My objective is to use the library(tm)
toolkit on a pretty big word document. The word document has sensible typography, so we have h1
for the main sections, some h2
and h3
subheadings. I want to compare and text mine each section (the text below each h1
- the subheadings is of little importance - so they can be included or excluded.)

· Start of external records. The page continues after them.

DFT results

[HSE06] L12 Fe₃Ga in Pm-3m, cubic, +0.75% uniaxial strain along [111]: density of states within about 0.2 eV of the Fermi level = 0.372 states/eV per atom, spin polarisation near the Fermi level = -35.05 %, largest spin moment on one atom = 2.842 μB; vs observed: unstrained Fe3Ga (Fm-3m): ordered moment = 2.5 μB (for Fe)
[GGA-PBEsol] Sr₃MoS₆ in P2₁/c, monoclinic: formation energy = -1.32 eV per atom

Computed values

According to r²SCAN, NbP in P6₃/mmc (remark: doubtful: it includes the strain energy of another functional's geometry) has a relative energy vs. the I41md polymorph of 427.8 meV per atom.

Computed values

* a free-standing (001) film of 6 cation layers cut from monoclinic (P21/c) ZrO2, with 2 HF taken up on each face per 27 Å² cell: r²SCAN+rVV10 (remark: not checked against measurements) surface stress component parallel to the 5.13 Å lattice vector (positive = tensile) 0.25 N/m, surface stress in the in-plane direction orthogonal to the 5.13 Å edge of the surface cell (positive values tensile) -1.51 N/m, abs. shear surface stress (along the 5.13 Å cell axis) 1.01 N/m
When ScCu4Cd (space group F-43m) (+2.4% (110) biaxial strain) is calculated with PBEsol, the computed bandgap energy is 0.00 eV.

First-principles data

crystal & symmetry & system & theory & remark & vacuum work function [eV] \\
\hline
monoclinic Mo$_{3}$IrPt$_{2}$(1 0 0) surface & #10 & 9.7 Å thick film & r²SCAN & - & 5.08 \\
Nb3Pd & - & (010) film, about 9 Å thick ({110} on the underlying cubic axes), with Cr for the outermost Nb & HSE06 & doubtful: the run may have ended in a false, metastable or unconverged electronic or spin state & 3.75 \\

My strategy is to export the worddocument to html and then use the rvest
pacakge to extract the paragraphs.
library(rvest)
# the file has latin-1 chars
#Sys.setlocale(category="LC_ALL", locale="da_DK.UTF-8")
# small example html file
file <- rvest::html("https://83ae1009d5b31624828197160f04b932625a6af5.googledrive.com/host/0B9YtZi1ZH4VlaVVCTGlwV3ZqcWM/tidy.html", encoding = 'utf-8')
nodes <- file %>%
rvest::html_nodes("h1>p") %>%
rvest::html_text()
I can extract all the <p>
with html_nodes("p")
, but thats just one big soup. I need to analize each h1
separately.
The best would probably be a list, with a vector of p
tags for each h1
heading. And maybe a loop with somehting like for (i in 1:length(html_nodes(fil, "h1"))) (html_children(html_nodes(fil, "h1")[i]))
(which is not working).
Bonus if there is a way to tidy words html from within rvest